YGAM also became an accredited Investor in People employer 2018 and we have received robust scrutiny from the Charity Commission, being a newly registered charity, which was a positive experience and has helped us to ensure our governance is the best it can be.

The scrutiny doesn’t stop there, nor does our quest for excellence in this space. Over the past four months we have been working with City & Guilds as we seek to achieve their Quality Assurance mark and become a City & Guilds approved educational centre. We are hoping to achieve this milestone in the coming couple of months. We do not know of any other programme globally with Pearson and City & Guilds Assurance, and approved centre status (or equivalent). For a charity of our size, it is remarkable considering it is usually large colleges, national training providers and universities that, in the main, manage to achieve such a standard. For YGAM this will hopefully ensure our relevance in the education market and evidence the robust approach and impact of our delivery. In addition to this, we are also working with a university to undertake two further impact assessments. The first will be reported at our next upcoming Parliamentary Symposium in the autumn, which will look at emerging young people’s attitudes, thinking and behaviours and how our programme might change these. This will then be followed by a second large scale, academic national evaluation of impact, with controlled groups, so our impact can be compared on different populations.

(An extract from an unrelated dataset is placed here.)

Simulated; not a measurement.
{"formula": "InSn2Br5", "space_group": "I4/mcm", "property": "Seebeck coefficient against doping and temperature", "of": {"carriers": "electrons"}, "method": {"name": "Boltzmann equation at a constant relaxation time, on HSE06's bands with spin–orbit coupling, as our own script fitted them to its levels and r²SCAN's", "program": "The DFT code and BoltzTraP2 26.3.1", "known_error": "In our only tests with gaps over 1 eV in r²SCAN, on three oxides and TiCoSb, whose gaps reach 2.2 eV, it fell short of all 14 measured coefficients, typically by a third."}, "notes": ["BoltzTraP2 interpolated the bands from 275 k-points that symmetry leaves distinct, and misses further points near the edges by about 2 meV.", "Each mass is that of one parabolic band with as many electrons and the same conductivity or Seebeck coefficient.", "While one sign of carrier conducts, the coefficient depends on how the relaxation time changes with energy, and not on its length. The second set of values has scattering in proportion to the density of states, which in doped crystals missed measurements by more, nearly always falling short, and sometimes had the wrong sign.", "Doping only moves the Fermi level in the static crystal's bands, which is crude at 10²¹ per cm³. Phonon drag and polarons are left out, and whether the crystal can be so doped or so heated isn't calculated.", "The remaining notes are on the crystal's structure and ground state.", "The gap of a halide in r²SCAN+rVV10 is typically 25 to 35% too narrow, by our tests."], "caution": "Some of these results are doubtful; see the notes after them.", "structure": {"cell": {"a": 8.277, "c": 14.22}, "sites": [["In", "4a", 0, 0, 0.25], ["Sn", "8h", 0.1742, 0.6742, 0], ["Br", "4c", 0, 0, 0], ["Br", "16l", 0.1605, 0.6605, 0.3602]], "relaxed_in": "r²SCAN+rVV10", "starting_structure": "a calculated one from the Materials Project"}, "values": {"net_doping_per_cm3": [1e+18, 1e+19, 1e+20, 1e+21], "seebeck_coefficient_microvolt_per_K": {"300 K": [-490, -293, -106, -45], "600 K": [-570, -373, -184, -78], "900 K": [-634, -437, -247, -106]}, "seebeck_coefficient_with_scattering_by_density_of_states_microvolt_per_K": {"300 K": [-458, -264, -85, -8], "600 K": [-526, -328, -132, -8], "900 K": [-570, -371, -176, -34]}, "seebeck_coefficient_by_axis_microvolt_per_K": {"a": {"300 K": [-490, -293, -106, -44], "600 K": [-569, -372, -183, -77], "900 K": [-633, -435, -245, -104]}, "c": {"300 K": [-420, -226, -142, -87], "600 K": [-762, -570, -404, -132], "900 K": [-804, -605, -402, -160]}}, "conductivity_over_relaxation_time_1e18_per_ohm_m_s": {"300 K": [0.061, 0.61, 5.6, 33], "600 K": [0.052, 0.52, 4.8, 31], "900 K": [0.043, 0.43, 4.0, 29]}, "conductivity_over_relaxation_time_by_axis_1e18_per_ohm_m_s": {"a": {"300 K": [0.092, 0.91, 8.4, 48], "600 K": [0.078, 0.77, 7.2, 45], "900 K": [0.064, 0.63, 6.0, 42]}, "c": {"300 K": [0.00047, 0.0042, 0.019, 2.9], "600 K": [0.00061, 0.0062, 0.075, 2.6], "900 K": [0.0012, 0.013, 0.14, 2.4]}}, "fermi_level_above_the_conduction_band_bottom_eV": {"300 K": [-0.09, -0.03, 0.06, 0.28], "600 K": [-0.23, -0.11, 0.03, 0.26], "900 K": [-0.4, -0.22, -0.02, 0.24]}, "conductivity_mass_in_electron_masses": {"300 K": [0.46, 0.46, 0.5, 0.86], "600 K": [0.54, 0.55, 0.59, 0.91], "900 K": [0.66, 0.66, 0.7, 0.99]}, "seebeck_mass_in_electron_masses": {"300 K": [0.98, 0.96, 0.83, 1.5], "600 K": [0.91, 0.91, 0.9, 1.4], "900 K": [0.99, 1.0, 1.0, 1.3]}, "highest_power_factor_over_relaxation_time_1e10_W_per_m_K2_s": {"300 K": 7.5, "600 K": 19, "900 K": 33}, "doping_at_that_power_factor_per_cm3": {"300 K": 4e+19, "600 K": 8e+20, "900 K": 6e+20}, "seebeck_coefficient_at_that_power_factor_microvolt_per_K": {"300 K": -168, "600 K": -86, "900 K": -129}, "with_a_coefficient_of_at_least_100_microvolt_per_K": {"highest_power_factor_over_relaxation_time_1e10_W_per_m_K2_s": {"600 K": 18}, "doping_at_that_power_factor_per_cm3": {"600 K": 5e+20}, "seebeck_coefficient_at_that_power_factor_microvolt_per_K": {"600 K": -100}}, "gap_of_these_bands_eV": 2.75}, "ground_state": {"method": "r²SCAN+rVV10", "program": "dft", "energy_above_hull_meV_per_atom": 0, "magnetic_order": "none"}, "notes_on_the_results": {"notes": ["The bands are r²SCAN's, corrected by a fit to HSE06's own levels at 34 k-points. Near the edges the fit misses a point that is left out of it by about 1 meV, on average.", "The bands have a gap of 2.75 eV, against a gap of 2.32 eV in r²SCAN with spin–orbit coupling.", "Within 0.3 eV of their bottom, the conduction bands have minima at the zone-boundary point k = (0, 0, 1) (one valley). Here k is in the reciprocal axes of the conventional cell. Valleys with a barrier of under 15 meV between them count as one.", "The values without an axis are for grains of all orientations side by side. It can conduct under 5% as well along c as it does at best, so the coefficient there is of little use.", "The highest power factor is sought among the dopings of 10¹⁷ to 10²¹ per cm³ that give the coefficient the carriers' own sign, and leave the Fermi level within 0.5 eV of the gap. At 600 K its coefficient is under 100 μV/K in size, so the carriers' own conduction of heat would leave a poor thermoelectric."]}, "run_times": {"this_property": ["r²SCAN single point, 2 runs (16 atoms): 11 s (3×3×3 k-mesh) and 11 s (75 k-points) on 4 vCPUs (AMD EPYC).", "r²SCAN single point with band energies (16 atoms, 3×3×3 k-mesh, bands at 38 k-points): 12 s on 16 vCPUs (AMD EPYC).", "r²SCAN single point with band energies, 2 runs (16 atoms, 3×3×3 k-mesh): 11 s (bands at 10 k-points) and 17 s (bands at 26 k-points) on 4 vCPUs (AMD EPYC).", "r²SCAN+SOC single point with band energies, 8 runs (16 atoms, 3×3×3 k-mesh): from 12 s (bands at 4 k-points) to 3.4 min (bands at 90 k-points) on 16 vCPUs (Intel Xeon), summing to 9.6 min.", "Gaussian-process model of a hybrid's correction to the bands, 3 runs: 2 s each on 4 vCPUs (AMD EPYC), summing to 6 s.", "HSE06+SOC single point with band energies, 2 runs (16 atoms, 2×2×2 k-mesh, light settings): 2.3 min (bands at 18 k-points) and 2.4 min (bands at 12 k-points) on 32 vCPUs (Intel Xeon).", "BoltzTraP2, band interpolation and Boltzmann transport (16 atoms, 13 bands, 275 irreducible k-points): 3 s on 4 vCPUs (AMD EPYC).", "BoltzTraP2, band interpolation and search for valleys (16 atoms, 13 bands, 275 irreducible k-points): 2 s on 4 vCPUs (AMD EPYC).", "Together these used 5.2 vCPU-hours."]}}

We hope we can work with c100 partner organisations to get large scale statistically relevant data of population reach programmes, with a controlled group of equal size.

This finally brings me on to the framework to understand gambling harms experienced by children and young people published by the Gambling Commission last week – an approach we are strong supporters of. We are looking forward to working with the Commission to understand how we can incorporate this framework into the current YGAM evaluation process, so we can work collaboratively, sharing data and insight.